=== Task description ===
Use the discussion of updating web applications without downtime to answer these, marking your answers alike.
(a) Which JDK class is said to cache class definitions?
(b) Which Tomcat setting defines a directory for all of its working directories, separate from the executable code?
(c) What kind of changes are said to often force actual downtime?

One HUGE problem with moving libraries into a shared directory is if they hold references to objects within the web-app. If that's the case, then they will prevent the JVM from reclaiming the space used by the web-app, leading to permgen exhaustion. – Aggrieve 6/11, 2009 at 13:58

But if the shared library does not have statics that hold references to webapp objects, the second approach is OK, right? – Giamo 7/11, 2009 at 8:45

Of course. But how do you know? For example, the JDK's Introspector class caches class definitions, which means that if you use it from a web-app, you have to explicitly flush the cache on redeploy. But what if your shared marshalling library uses Introspector under the covers? – Aggrieve 7/11, 2009 at 13:32

"But how do you know?". By manually or automatically inspecting the code. (It would be feasible to write a utility that checked the classes in a JAR file for potentially troublesome statics.) – Giamo 7/11, 2009 at 23:28

C

13

In any environment where downtime is a consideration, you are surely running some sort of cluster of servers to increase reliability via redundancy. I'd take a host out of the cluster, update it, and then throw it back into the cluster. If you have an update that cannot run in a mixed environment (incompatible schema change required on the db, for example), you are going to have to take the whole site down, at least for a moment. The trick is to bring up replacement processes before dropping the originals.

Using tomcat as an example - you can use CATALINA_BASE to define a directory where all of tomcat's working directories will be found, separate from the executable code. Every time I deploy software, I deploy to a new base directory so that I can have new code resident on disk next to old code. I can then start up another instance of tomcat which points to the new base directory, get everything started up and running, then swap the old process (port number) with the new one in the load balancer.

If I am concerned about preserving session data across the switch, I can set up my system such that every host has a partner to which it replicates session data. I can drop one of those hosts, update it, bring it back up so that it picks the session data back up, and then switch the two hosts. If I've got multiple pairs in the cluster, I can drop half of all pairs, then do a mass switch, or I can do them a pair at a time, depending upon the requirements of the release, requirements of the enterprise, etc. Personally, however, I prefer to just allow end-users to suffer the very occasional loss of an active session rather than deal with trying to upgrade with sessions intact.

It's all a tradeoff between IT infrastructure, release process complexity, and developer effort. If your cluster is big enough and your desire strong enough, it is easy enough to design a system that can be swapped out with no downtime at all for most updates. Large schema changes often force actual downtime, since updated software usually cannot accommodate the old schema, and you probably cannot get away with copying the data to a new db instance, doing the schema update, and then switching the servers to the new db, since you will have missed any data written to the old after the new db was cloned from it. Of course, if you have resources, you can task developers with modifying the new app to use new table names for all tables that are updated, and you can put triggers in place on the live db which will correctly update the new tables with data as it is written to the old tables by the prior version (or maybe use views to emulate one schema from the other). Bring up your new app servers and swap them into the cluster. There are a ton of games you can play in order to minimize downtime if you have the development resources to build them.

=== Stored data ===
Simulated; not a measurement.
{"reaction": "SiHCl3 + SiH4 → SiH3SiCl3 + H2", "what": "Silylation in the gas: the SiH3 of SiH4 takes the place of H on Si, and that leaves with its H.", "about": "One reaction of two uncharged molecules in the gas. The first is a precursor for atomic layer or chemical vapour deposition, a fragment of one or the product of its earlier exchanges, and the other a co-reactant, etchant, by-product or radical that it may meet. Such reactions run where doses overlap, and are only analogues of those on a surface. The reaction was listed by rule, so the same pair may react faster in another way, and its molecules may never have been made. Each is taken as a monomer, though some, such as BH3 and many of Al's, dimerise. Formulas show which atoms are joined, and no multiple bonds.", "method": {"program": "PySCF 2.15.1, in Gaussian basis sets with density fitting. Elements beyond Kr have scalar-relativistic core potentials, and lighter ones no relativity.", "search": "The learned potential OrbMol-v2 searched each molecule's shapes, conformers and spins. It sought the path from random guesses with the bonds half made, and by drawing the free molecules together, and followed each saddle down on both sides. Isomers of one complex are taken to interconvert freely.", "structures": "The lowest few forms of each molecule and the lowest path's saddles were relaxed in ωB97X-D3(BJ), in def2-TZVP with def2-SVP on C and H. So were that path's intermediates, and the reactants' complex and the deepest one where the potential binds them by over 34 kJ/mol, in one whole spin. That functional also gave the harmonic vibrations (by finite differences), the dipoles, the Hirshfeld charges and the Mayer bond orders.", "energies": "Single points on those structures in def2-TZVPD, with no counterpoise correction. ωB97M-V is the main method, and each molecule has the spin that is lowest in it. Open shells are unrestricted, and so is a singlet saddle or d complex where ωB97X-D3(BJ) finds that lower. Those states were tested for stability only in that functional, from which the others start. r²SCAN has no exact exchange, and usually puts barriers too low. Spin–orbit coupling is left out, but for the levels of free O, OH and halogen atoms, which are from separate first-order PBE0 runs in our DFT code.", "CCSD(T)": "On restricted Hartree–Fock orbitals with a frozen core, in def2-TZVPP, plus MP2's change on going to def2-QZVPP. It isn't extrapolated to a complete basis. Transition metals' outer s and p shells, and the d shells of Ga to Br and In to I, are correlated in these valence bases with no counterpoise correction, which overbinds their saddles and complexes (by 9 to 26 kJ/mol, or 16 to 39%, in three tests in MP2).", "thermal_terms": "Ideal gases at 1 bar, of rigid rotors with unscaled harmonic vibrations, each in one conformer. The entropy of modes under about 100 cm⁻¹ is damped by Grimme's formula. All the methods share these terms.", "rates": "Transition-state theory from the free reactants over each saddle, with Eckart's tunnelling. That is in series with their meeting, as hard spheres 5 Å across, and with the products' parting, by detailed balance with such a meeting (or for a single product, with its falling apart at kT/h). They're forward rates, in the limit of high pressure, with any complex in a steady state. An error of 10 kJ/mol changes one eightfold at 300 °C. The shared entropies' error can be tenfold too, and isn't in the spread."}, "known_errors": ["Against measurements on small molecules, ωB97M-V missed three of our five marks. Its reaction enthalpies are off by 7 kJ/mol on average (8%) in 27 cases with no transition metal, which passed, and by 20 (24%) in 14 with one, which missed. Its 16 rates of abstraction are off threefold on average, which passed. Its 12 other rates are off twentyfold, and their changes between like cases by 106%, which missed. The worst are its only two of transition metals: Ti(NMe2)4 with NH3 is ten million times too slow, for no known reason, and Fe(CO)4 with H2, which changes spin, 20,000 times too fast. Its 20 activation energies are off by 7 kJ/mol (42%), which missed. In that order CCSD(T), which lacks that Ti case, is off by 6%, 16%, elevenfold, eightfold and 21%. Four more cases have no calculated rate. Nearly all the rates are of silanes and germanes, and none is of Mo, W, Ru, Rh or Ir, nor of an exchange between centres, a silylation, an addition to an oxo or a transfer of O.", "In 47 random cases with a rate, most of them small, a separate search from other random starts gave one over ten times higher in 1 (2%), by 300,000 times, and over ten times lower in 2."], "molecules": {"SiHCl3": {"spin": "singlet", "reacting_bonds": ["Si–H 1.47 Å, order 0.94"], "charges_e": ["Si +0.35"], "dipole_D": 0.83, "symmetry_number": 3}, "SiH4": {"spin": "singlet", "reacting_bonds": ["H–Si 1.48 Å, order 0.96"], "dipole_D": 0.0, "symmetry_number": 12}, "SiH3SiCl3": {"spin": "singlet", "reacting_bonds": ["Si–Si 2.31 Å, order 0.94"], "charges_e": ["Si +0.26"], "dipole_D": 1.57, "symmetry_number": 3}, "H2": {"spin": "singlet", "reacting_bonds": ["H–H 0.76 Å, order 1.00"], "dipole_D": 0.0, "symmetry_number": 2}}, "reaction_enthalpy_at_298_K_kJ_mol": {"ωB97M-V": 15.1, "PW6B95-D3(BJ)": 7.3, "PBE0-D3(BJ)": 1.8, "r²SCAN-D4": 4.7, "CCSD(T)": 13.4, "range": "13.3 kJ/mol, 157% of their mean size", "signs": "too near zero to tell"}, "of_which_zero_point_kJ_mol": -12.3, "reaction_entropy_at_298_K_J_mol_K": -15.8, "ωB97M-V_reaction_free_energy_at_1_bar_kJ_mol": {"100 °C": 21.2, "200 °C": 22.7, "300 °C": 23.9, "400 °C": 24.8}, "paths": [{"whole_spin": "singlet", "tries": 192, "path": "The lowest found. A lower one may exist.", "stages": [{"saddle_between": "the reactants' complex and the products' complex, by descents in DFT", "imaginary_mode_cm-1": "1425i", "enthalpy_over_the_free_reactants_at_298_K_kJ_mol": {"ωB97M-V": 293.7, "PW6B95-D3(BJ)": 276.8, "PBE0-D3(BJ)": 259.9, "r²SCAN-D4": 262.7, "CCSD(T)": 300.6, "range": "40.7 kJ/mol, 15% of their mean size", "signs": "agree"}, "of_which_zero_point_kJ_mol": 1.5, "entropy_at_298_K_J_mol_K": -138.7, "parting": ["Si–H 1.64 Å, order 0.54", "H–Si 1.83 Å, order 0.28"], "forming": ["Si–Si 2.58 Å, order 0.55", "H–H 1.16 Å, order 0.26"], "other_bonds_between_the_two": ["Si–H 1.56 Å, order 0.41"], "charge_on_the_first_reactants_atoms_e": -0.11, "structure_Å": "Cl 0.00 0.00 0.00; Si 0.12 1.58 -1.28; H 0.99 2.35 -0.13; Cl 1.66 1.95 -2.57; Cl -1.30 0.93 -2.70; Si -1.64 3.44 -1.01; H -0.02 2.87 -0.40; H -1.70 4.00 -2.38; H -2.83 2.67 -0.62; H -1.41 4.54 -0.03"}]}], "rates": {"°C": [100, 200, 300, 400], "log10_rate_constant_cm3_per_molecule_and_s": {"ωB97M-V": [-54.0, -45.6, -39.9, -35.9], "PW6B95-D3(BJ)": [-51.7, -43.7, -38.4, -34.6], "PBE0-D3(BJ)": [-49.3, -41.8, -36.8, -33.3], "r²SCAN-D4": [-49.7, -42.1, -37.1, -33.5], "CCSD(T)": [-55.0, -46.3, -40.5, -36.4], "range": [5.7, 4.5, 3.7, 3.1]}, "ωB97M-V_log10_chance_per_collision": [-44.7, -36.3, -30.6, -26.7], "ωB97M-V_limited_at_300_°C_by": "a saddle", "ωB97M-V_tunnelling_factor_at_the_highest_saddle": [6.0, 2.6, 1.8, 1.5]}, "run_times": ["search over shapes, conformers and spins, with the learned potential OrbMol-v2, 4 runs (2 to 8 atoms): 12 to 17 s each on 4 vCPUs (AMD EPYC, Intel Xeon).", "ωB97X-D3(BJ) relaxations and vibrations, and single points in four functionals, in PySCF, 2 runs (5 to 8 atoms): 83 to 130 s each on 8 vCPUs (AMD EPYC, Intel Xeon).", "ωB97X-D3(BJ) relaxations and vibrations, and single points in four functionals, in PySCF, 2 runs (2 to 5 atoms): 8 to 24 s each on 4 vCPUs (AMD EPYC).", "search for a reaction's path, with the learned potential OrbMol-v2, 2 runs (10 atoms): 220 to 369 s each on 16 vCPUs (AMD EPYC).", "ωB97X-D3(BJ) saddle search and vibrations, and single points in four functionals, in PySCF (10 atoms): 1,402 s on 8 vCPUs (Intel Xeon).", "CCSD(T) in a triple-zeta basis, and MP2 in that and a quadruple-zeta one, in PySCF, 2 runs (8 to 10 atoms): 326 to 748 s each on 8 vCPUs (AMD EPYC).", "CCSD(T) in a triple-zeta basis, and MP2 in that and a quadruple-zeta one, in PySCF, 3 runs (2 to 5 atoms): 4 to 143 s each on 4 vCPUs (AMD EPYC)."]}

=== Exercise result ===
(a) The Introspector class.
(b) CATALINA_BASE.
(c) Large schema changes.